Der Weg ran monthly issues from 1947 to 1957, with official sanction from Juan Perón’s Government until his overthrow in September 1955.
Source Document(s):
[LINK] Scans of 1948 Der Weg Issues (archive.org)
Heartfelt Laughter
Charlotte Kuhn-Behrens
Perhaps there are few things in life we should take as seriously as cheerfulness. Laughter is a mighty force of emotional liberation, the outward sign of a strong, self-assured personality. Though folk wisdom has long passed down the saying that
“you can spot a fool by their constant laughter,”
what’s really meant here is the shallow, forced, silly kind of chuckle—nothing at all like the quiet, grounded joy of someone so sure of themselves that they can simply laugh. In this light, we’re reminded of the famous Homeric laughter—that bold, heroic mirth of figures rightly admired. And so, a truth reveals itself: only those who can weep are truly able to laugh from the heart.
This last thought might strike a particular chord with men. So many live under the mistaken ideal that showing natural emotion is somehow “womanly,” at odds with their sense of superiority. Of course, genuine tears aren’t the same as the often too-free-flowing sobs of some women. No, what matters here is the root of all growth: the raw, honest nature of feeling. Schopenhauer once put it strikingly:
„Je mehr der Mensch des ganzen Ernstes fähig ist, desto herzlicher kann er lachen. Menschen, deren Lachen stets geziert und gezwungen herauskommt, sind oft moralisch von leichtem Gehalt; wie denn überhaupt die Art des Lachens und andererseits der Anlaß dazu sehr charakteristisch für die Person ist.“
“The more a person can embrace true seriousness, the more heartily they can laugh. Those whose laughter always feels stilted or strained are often morally lightweight; indeed, how someone laughs—and what sets them off—says a great deal about who they are.”

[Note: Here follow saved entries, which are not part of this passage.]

crystal, symmetry, case, method, result
ordered TaW₀.₅Mo₀.₅Se₄, P3m1, under biaxial strain of -1.5% in the (0001) plane, PBE+D3(BJ), perpendicular strain ε⊥ along the (0001) normal 0.481 %
GaB₃P₄, P-43m, "chemically ordered, P-42m", PET-OMat-S (machine-learned potential), volume 13.8 Å3/atom
Li₆GeWS₈, P-42m, -, PBE, elastic tensor component C44 1.63 GPa
HfSnTe₂Se₂, C2, -, PET-MAD-S 1.6+D3(BJ) (machine-learned potential), formation energy from the elements -0.53 eV atom⁻¹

1. MnFeV2O6 (R3): PBE+U magnetic moment 1.30 μB/atom
2. As<sub>2</sub>S<sub>2</sub>Te (No. 109): PET-OMat-S (machine-learned potential) E<sub>form</sub> 0.16 eV/atom
3. Al<sub>3</sub>N<sub>2</sub>As (No. 156), in the Al<sub>3</sub>N<sub>2</sub>P lattice: GGA-PBE density of electronic states g(E) within roughly 0.2 eV on either side of the Fermi level 0.171 states/eV per atom, unscreened plasma energy averaged over polarisation directions 3.885 eV, ω<sub>p</sub> (basal plane) 4.209 eV, bulk resistivity × MFP, directional mean 22.67 10⁻¹⁶ Ω m², in-plane ρ<sub>0</sub> × λ (⊥ c) 19.70 10⁻¹⁶ Ω m²
4. InB<sub>5</sub>N<sub>6</sub> (No. 38): PBE+D3(BJ) calculated E<sub>g</sub> 0.54 eV
5. WTiC (No. 33), (001) in-plane biaxial strain of +0.75%: MACE-MPA-0 (machine-learned potential) volume 12.8 Å^3/atom
6. NbMnN (No. 109): PET-OMat-S (machine-learned potential) (remark: doubtful: it relaxed to a cell whose proportions differ from the given one's by over 8%) bulk modulus B<sub>0</sub> 122 GPa
7. Sc<sub>3</sub>CoC<sub>4</sub> (No. 71), under uniaxial strain of -3% in the [100] direction: DFT-LDA density of electronic states g(E) within roughly 0.2 eV on either side of the Fermi level 0.403 states/eV per atom, E<sub>strain</sub> 8.143 meV per atom, uniaxial tensile stress (negative in compression) -8.159 GPa
8. Cu<sub>5</sub>Al<sub>3</sub> (No. 187): SevenNet-l3i5 (machine-learned potential) min. optical phonon freq. at Γ (imag. as negative) -72.27 cm⁻¹
9. ordered Sr<sub>0.5</sub>Ca<sub>0.5</sub>ZrO<sub>3</sub> (No. 123): GGA-PBEsol E<sub>form</sub> -3.30 eV/atom
10. hcp silver, +1.5% biaxial strain parallel to (0001), zero out-of-plane strain: SCC-DFTB (tight binding) min. optical phonon freq. at Γ (imag. as negative) 40.78 cm⁻¹
11. Sr<sub>2</sub>PtTeO<sub>6</sub> (No. 87), at a pressure of 6 GPa: GGA-PBE volume 13.4 Å^3/atom
12. magnesium peroxide (MgO<sub>2</sub>) (No. 166): GW (G₀W₀@PBE) calculated lowest direct band-gap energy E<sub>dir</sub> 5.337 eV; vs expt.: MgO2 (Pa-3): optical gap = 4.41 eV (nanostructure, UV-Vis absorption)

Computed values

| Formula | Symmetry | Case | Functional | Remark | Result |
|---|---|---|---|---|---|
| HgPb3Se2Te2 | Cmmm | -1.2% biaxial strain in the (010) plane | vdW-DF2 | doubtful | energy relative to the unstrained cell 3.180 meV/atom |
| AlInTe2 | Cm, no. 8 | under uniaxial strain of +3% in the [100] direction | DFT (PBEsol) | - | energy relative to the unstrained cell 3.647 meV/atom; uniaxial stress, positive in tension 1.368 GPa |
| SSeSi | P21/c, no. 14 | under uniaxial strain of -2% in the [001] direction | PET-OMAD-S+D3(BJ) (machine-learned potential) | - | energy relative to the unstrained cell 1.892 meV/atom; uniaxial stress, positive in tension -1.287 GPa |
| Ag3P11 | Cm, no. 8 | biaxially strained by -3% in the (001) plane | PET-OMat-S (machine-learned potential) | - | energy relative to the unstrained cell 11.52 meV/atom; mean in-plane stress, positive in tension -3.034 GPa |
| AlCuTi4 | P4/mmm, no. 123 | biaxially strained by +0.75% in the (110) plane | MACE-MPA-0 (machine-learned potential) | - | energy relative to the unstrained cell 0.636 meV/atom; mean in-plane stress, positive in tension 0.826 GPa |
| Mn3Ni5 | Cmmm, no. 65 | under uniaxial strain of +2% in the [010] direction | MEAM (force field) | doubtful: it relaxed to a cell whose proportions differ from the given one's by over 8% | energy relative to the unstrained cell 1.717 meV/atom; uniaxial stress, positive in tension 2.457 GPa |
| Ca2KPb2Rb3 | Pm, no. 6 | biaxially strained by +1.5% in the (100) plane | DFT (PBEsol) | - | energy relative to the unstrained cell 0.928 meV/atom; mean in-plane stress, positive in tension 0.226 GPa |
| CuO2Tl | P63/mmc, no. 194 | +3% (0001) biaxial strain, out-of-plane dimension fixed | r2SCAN meta-GGA | - | energy relative to the unstrained cell 14.82 meV/atom; mean in-plane stress, positive in tension 5.178 GPa |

The pure, unspoiled sensitivity of a person is the bedrock of their inner cheer. First, we must shed the tired old prejudice that feeling—especially when it’s worn openly—is a mark of weakness. The ability to feel is always strength. Picture a teenage boy, wild with love for a girl, yet covering it up with brash words and tales of adventures he’s likely never had. He does it out of fear—fear of being seen as tender, and so, mocked. Many men still carry this notion, at least to some degree, and it leaves them vulnerable to stiffness, to a creeping falseness in their emotions that later spills out in the wrong places, at the wrong times.
By contrast, let’s turn back to that Homeric laughter. Achilles was a hero who, like all of Homer’s greats, could laugh—and it’s no surprise that we’re told how he wept loudly by the sea’s edge for his lost love, Briseis. People need to break free from the dread of losing control when they let their true feelings speak. Too often, these fears trick us into missing what’s essential, burying the path to ourselves. And that might be the worst thing of all, because only those who find their way to their own heart can laugh from it—and, in doing so, master life and its struggles.
That Homeric laughter, the humor of Wilhelm Busch and Fritz Reuter, springs from this calm self-possession, from a breadth of feeling that already holds sway over personal flaws and others’ quirks, unshaken by life’s little shortcomings. Humor, it seems, is a special gift of the Nordic peoples. Their laughter, for instance, has little in common with an Asian smile, flowing as it does from a wholly different well of the spirit. Many of the world’s great humorists hail from this Nordic stock—think of the divine comedy in Shakespeare’s plays or the cartoonist Oscar Jacobsson, whose “Adamson” won global fame. The northern folk have a natural knack for cheerfulness.
It might sound odd, then, to say that heartfelt laughter hinges on a healthy love life. Yet here we touch the primal root, the wellspring of everything. Not just for women, but for all people, a thousand woes and sighs can be healed from this one source. True, healthy feeling—the kind that’s lived, not just burned off or played out—must shape and define how men and women relate. Real passion, real love, clear of dull or hollow shades, will lead us to a vivid ability to feel and seize life fully. Then, those awkward pub-table guffaws and the childish glee over flat jokes will fade on their own, giving way to genuine humor. That sort of wisecracking is usually just a vent for bottled-up emotions, far removed from the kind of laughter that truly sets us free. “Those who love can laugh…”—there’s the whole wisdom of it.
If we want to guide people to real cheer, they need, above all, a fierce will to be themselves—to find a joy that starts with laughing at their own expense, turning toward life’s brighter, bolder side. Spending time with truly fine humorous books can do wonders here. We ought to take laughter seriously and meet life’s hardships with a smile.